Exploration of the Brown Dense shale area in north La. and Arkansas could bring both oil and gas discoveries to the energy industry, giving the potential shale play a one-up on Haynesville, which only produces natural gas.
Fracking in to the Haynesville Shale in north Louisiana has proved a lucrative dig for the energy industry here for the past couple of years, and now the same process to tap into once unreachable resources could bring even more job opportunities to the state.

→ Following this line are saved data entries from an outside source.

First-principles data

AlCu2GaRh2Ru2 (P4mm, No. 99) by DFT-HSE06 => calculated VBM–CBM gap 0.00 eV
Ti8MnWCo2 (C2/m), +4.5% shear strain between [100] and [010] by DFT-r2SCAN => calculated VBM–CBM gap 0.00 eV
P3Ti7 (P63mc, No. 186), lattice parameters set to Sc7P3 values by HSEsol => calculated VBM–CBM gap 0.00 eV
C20H14N2O8 (P-1, No. 2), under an applied pressure of 2 GPa by r2SCAN+D3(BJ) => calculated VBM–CBM gap 1.39 eV
2H-AgAlO2 by DFT-HSE06 => calculated VBM–CBM gap 2.92 eV [experiment: AgAlO2 (Pna21): band gap = 2.83 eV]
Ge2Hf3 (P4/mbm, No. 127), -3.6% (001) biaxial strain by HSEsol+SOC => calculated VBM–CBM gap 0.00 eV [experiment: unstrained Ge2Hf3 (P4/mbm): band gap = 0 eV (metallic, no gap)]
ClCsGeO6 (P312, No. 149), +0.8% strain applied along the [11-20] axis by DFT-HSE06 => calculated VBM–CBM gap 4.16 eV
Na2AuCoO4 (Pm), at 6 GPa by vdW-DF-C09 => calculated VBM–CBM gap 0.47 eV
O8TiZr3 (I-42m, No. 121), +1.6% (001) biaxial strain by revM06 => calculated VBM–CBM gap 7.23 eV
GaInNa2Te4 (Amm2, No. 38) by LAK => calculated VBM–CBM gap 0.77 eV
Br3CF (Pnma, No. 62), under an applied pressure of 4.5 GPa by HSE06+D3(BJ) => calculated VBM–CBM gap 4.64 eV
Co4NbPt (F-43m, No. 216), +1.5% (001) biaxial strain by DFT-r2SCAN => calculated VBM–CBM gap 0.00 eV
AsIr2Pd2Sb (P4mm, No. 99) by DFT-HSE06 => calculated VBM–CBM gap 0.00 eV
AgAsNa2S3Se (Cm, No. 8) by DFT-HSE06 => calculated VBM–CBM gap 1.80 eV
In2O6PbZr (R3, No. 146), lattice parameters set to Sc2PbZrO6 values by DFT-HSE06 => calculated VBM–CBM gap 3.82 eV
AlAu3O6 (C2/m, No. 12), -0.5% strain applied along the [010] axis by DFT-PBEsol => calculated VBM–CBM gap 0.96 eV
CrMo2O8 (P-3m1, No. 164) by PBEsol+DMFT => calculated VBM–CBM gap 0.00 eV
AlPbZnZr (Pmmm, No. 47) by DFT (LDA) => calculated VBM–CBM gap 0.00 eV
Al2B2Cr3 (Cmmm, No. 65) by MVS (remark: not the ground state) => calculated VBM–CBM gap 0.00 eV
Cd6S2SeTe3 (Cm, No. 8), (001) biaxial strain, ε_∥ = +2%, ε_⊥ = 0 by DFT-HSE06 => calculated VBM–CBM gap 1.20 eV
MgSn2Cl6 (C2/m) by TASK => calculated VBM–CBM gap 4.30 eV
Ni3Se2 (Cmcm, No. 63), lattice parameters set to Ni3Te2 values by PBEsol+DMFT => calculated VBM–CBM gap 0.00 eV
Se4V2Zn (C2/m, No. 12), +1% (001) biaxial strain by DFT (LDA) => calculated VBM–CBM gap 0.00 eV
Ge2S3Se (Cm, No. 8) by CAM-B3LYP => calculated VBM–CBM gap 5.49 eV
C14H14N4O6 (P-1) by r2SCAN+D3(BJ) => calculated VBM–CBM gap 2.23 eV
Ba2SrZr2PbO9 (P-3m1) by GW (G0W0@r2SCAN) => calculated VBM–CBM gap 4.55 eV
AsCuPZr2 (P3m1, No. 156), under an applied pressure of 5 GPa by DFT-HSE06 => calculated VBM–CBM gap 0.00 eV
Mg7S2Se2Te3 (R3m, No. 160) by DFT-r2SCAN => calculated VBM–CBM gap 2.08 eV
Al5B2GaN8 (P3m1, No. 156) by DFT-HSE06 => calculated VBM–CBM gap 4.81 eV
In4Ni3PtSr4 (Pm, No. 6) by optPBE-vdW => calculated VBM–CBM gap 0.00 eV
In2Ga5P6Sb (R3m) by evGW0@r2SCAN => calculated VBM–CBM gap 0.97 eV
monoclinic ZrO2 (P21/c), +3% shear strain between [010] and [100] by evGW@r2SCAN => calculated VBM–CBM gap 5.87 eV [experiment: unstrained ZrO2 (P21/c): band gap = 5.5 eV]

Simulation summary

1. L10 NiZn, (110)-oriented surface, 11.5 Å film: LDA electron work function 4.78 eV
2. GaLi2PTe, film, in (110) orientation,, about 10 Å thick (on the ordered crystal's own axes): PBE electron work function 4.55 eV
3. NbTi3 (space group I4/mmm, no. 139), (100)-oriented surface, 6.0 Å film: PBE electron work function 4.00 eV
4. IrO4V (space group Cmmm, no. 65), (100)-oriented surface, 12.6 Å film: RPBE electron work function 5.76 eV
5. As2Co2Sr (space group I4/mmm, no. 139), (101)-oriented surface, 11.3 Å film: AM05 electron work function 4.10 eV
6. bcc Fe (space group Im-3m), (110) surface, 3.9 Å film: PBEsol electron work function 4.95 eV; vs lab value: work function = 5 eV (single crystal, (110) face)
7. TiNbO4 (space group I-4m2), (100) surface, 3.9 Å film: PBEsol electron work function 4.00 eV
8. GeSb2SeTe3 (space group R3m, no. 160), nanosheet, 2 layers: HSE03 (remark: doubtful: the step to a band edge, which was taken from another method's bands, may not hold here) electron work function 4.05 eV
9. PtSiTi (space group Pnma, no. 62), (001)-oriented surface, 14.8 Å film: PW91 electron work function 3.95 eV
10. MoN2Ti (space group P-3m1, no. 164), (10-10)-oriented surface, 7.4 Å film: PBEsol electron work function 4.31 eV
11. RbHg2 (space group Imma), (100) surface, 10.6 Å film: PBE electron work function 2.77 eV
12. CoNi2Pt3 (space group P4/mmm, no. 123), (110)-oriented surface, 7.5 Å film: LDA electron work function 5.45 eV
monoclinic Cd1 K2 S4 Sn1 (C2), -0.8% uniaxial strain along [010] by SevenNet-l3i5 (machine-learned potential) => V/N 29.9 Å³ per atom
tetragonal As1 B3 N2 (I4̄m2), -1.2% uniaxial strain along [001] by PBEsol => V/N 8.1 Å³ per atom
rhombohedral Al6 As3 Ga1 P4 (R3m) by r2SCAN => V/N 21.5 Å³ per atom
orthorhombic Ga1 Pt1 Sr1 Zn2 (Imm2) by r2SCAN => V/N 20.1 Å³ per atom
tetragonal Au1 Ga2 Sr1 Zn1 (I4̄m2) by rVV10 => V/N 22.0 Å³ per atom
Ti4AlC2S (P-6m2) by HSE12s => V/N 12.9 Å³ per atom
orthorhombic Cd1 Fr2 Te2 (Ibam) by PBEsol => V/N 45.8 Å³ per atom
YCu5Te (P4/mmm) by WC => V/N 17.1 Å³ per atom
rhombohedral Al2 Mg1 O4 (R3m) by rigid-ion Morse (force field) => V/N 9.3 Å³ per atom; vs measured: Al2 Mg1 O4 (Fd-3m): volume = 9.42 Å³/atom (diffraction)
WIr7 (Fm-3m) by PBEsol => V/N 14.2 Å³ per atom
cubic Ni1 Ti2 W1 (Fm3̄m) by EAM (force field) => V/N 15.8 Å³ per atom
monoclinic Ag4 Ca1 Li2 Sr5 (C2/m) by HSE06 => V/N 32.2 Å³ per atom
orthorhombic Ge2 Ni1 Ru1 Sr1 (F222) by PET-OMat-S (machine-learned potential) => V/N 18.9 Å³ per atom
orthorhombic Mo3 Nb2 Ti1 (Cmmm) by r2SCAN => V/N 16.4 Å³ per atom
rhombohedral Br3 Y1 (R3̄) by BEEF-vdW => V/N 37.9 Å³ per atom
tetragonal As3 B2 Ga1 (I4̄m2) by PBEsol => V/N 16.3 Å³ per atom
cubic Bi2 Mg6 N1 (Fm3̄m) by WC => V/N 20.7 Å³ per atom
hexagonal Mo1 Rh2 (P6₃/mmc) by LDA => V/N 14.1 Å³ per atom
monoclinic Mo2 O8 Zr1 (C2/c), +2% uniaxial strain along [100] by r2SCAN => V/N 13.1 Å³ per atom; vs measured: unstrained Mo2 O8 Zr1 (C2/c): volume = 13.00 Å³/atom (diffraction)
trigonal As1 Ga4 N3 (P3m1) by HSE06 => V/N 13.8 Å³ per atom
cubic Ca2 Fe1 La1 O6 (Fm3̄m) by r2SCANh (remark: not the ground state) => V/N 13.7 Å³ per atom
orthorhombic Be2 O1 Te1 (Cmmm) by PBEsol => V/N 14.1 Å³ per atom
thortveitite-type Sc₂Ge₂O₇ (C2/m), +0.75% biaxial strain in the (100) plane by r2SCAN => V/N 12.6 Å³ per atom
Ag (Fm-3m), +1.6% uniaxial strain along [111] by EAM (force field) => V/N 17.2 Å³ per atom; vs measured: unstrained Ag (Fm-3m): volume = 16.87 Å³/atom (diffraction)
Cs2PbZnF6 (Fm-3m) by optB88-vdW => V/N 18.7 Å³ per atom
monoclinic At5 Cs2 Li3 (C2/m), +2.4% biaxial strain in the (100) plane by PBEsol => V/N 41.1 Å³ per atom
trigonal B2 C8 Hg1 N8 (P3̄m1) by optB86b-vdW => V/N 16.4 Å³ per atom
Ru2AlP (P4/mmm) by r2SCAN => V/N 12.7 Å³ per atom
trigonal Cd1 S2 Se2 Zn3 (P3m1) by r2SCAN => V/N 22.6 Å³ per atom
Mg3BN3 (P4/mmm), +0.8% biaxial strain in the (001) plane by PBEsol => V/N 10.8 Å³ per atom; vs measured: unstrained Mg3BN3 (P63/mmc): volume = 12.46 Å³/atom (diffraction)
tetragonal Ca3 Se4 Sn1 (P4/mmm), at 1 GPa by r2SCAN => V/N 26.1 Å³ per atom
LaCu2InO4 (P-3m1), -3% biaxial strain in the (0001) plane by SevenNet-0 (machine-learned potential) => V/N 15.8 Å³ per atom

Simulation summary

An In atom (neighbours O at 2.14, 2.15, 2.18, 2.33 and 2.54 Å; nearest metal Zn at 2.99 Å; 2.01 Å from the defect) with the most spin in its sphere at an O vacancy (charge +1; the missing O was bonded to 2 In and 1 Zn; nearest metals In at 2.0 Å, In at 2.0 Å, Zn at 2.2 Å, Zn at 3.1 Å and Ga at 3.1 Å) in amorphous InGaZnO4 of low density (5.24 g/cm³) was studied in HSE06 on r²SCAN geometries (remark: not checked against measurements; a learned potential made the glass; this method's Ga and In couplings were 30 to 70% too small in two measured radicals; the isotropic part lacks core polarization; this form is never the stable one in HSE06), where its ¹¹⁵In Fermi contact hyperfine coupling equals 3400 MHz, its smallest-magnitude principal value of the ¹¹⁵In hyperfine tensor equals 3333 MHz, its ¹¹⁵In hyperfine coupling tensor principal component (intermediate in magnitude) equals 3335 MHz and its ¹¹⁵In hyperfine interaction along the principal axis of strongest coupling equals 3531 MHz.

A Sunday Times-Picayune article reports on the progress of the Brown Dense Shale, which lies under Claiborne, Morehouse and Union parishes and also encompasses portions of Arkansas. Though leases and wells are springing up to explore the area, it won't be known whether the successful and sometimes controversial hydraulic fracturing technique will uncover significant discoveries.
If the fracking works, however, the Brown Dense could be a better find than Haynesville because the wells may be striking both oil and natural gas. Haynesville only produces natural gas:
Houston-based Southwestern Energy Co. announced in an earnings report in July that it has leased 460,000 acres in the Brown Dense area for $150 million, or about $326 per acre. Last month, Southwestern drilled its first well in the formation in Arkansas, and the company plans to drill a well in Claiborne Parish by the end of this year.
Oklahoma City-based Devon Energy Corp. confirmed in an Aug. 3 earnings call that it has secured 40,000 acres in the Brown Dense area. The company, which has also been active in the Tuscaloosa Marine Shale area, has received a permit to drill a well in Morehouse Parish, Angelle said.
The Tuscaloosa Marine Shale area, which stretches from Texas through the center of Louisiana and into southwest Mississippi, has also garnered attention in recent months as a potential oil-and-gas producing region, becoming attractive as the price of oil has skyrocketed. In May, Devon said that it had accumulated 250,000 acres in the play, at about $180 apiece.
[Louisiana Department of Natural Resources Secretary Scott] Angelle and others in the industry say it's too early to tell how much of the hard-to-reach oil is recoverable, though by next year, "you'll see enough drilling activity to start giving it some confidence of how realistic the play is."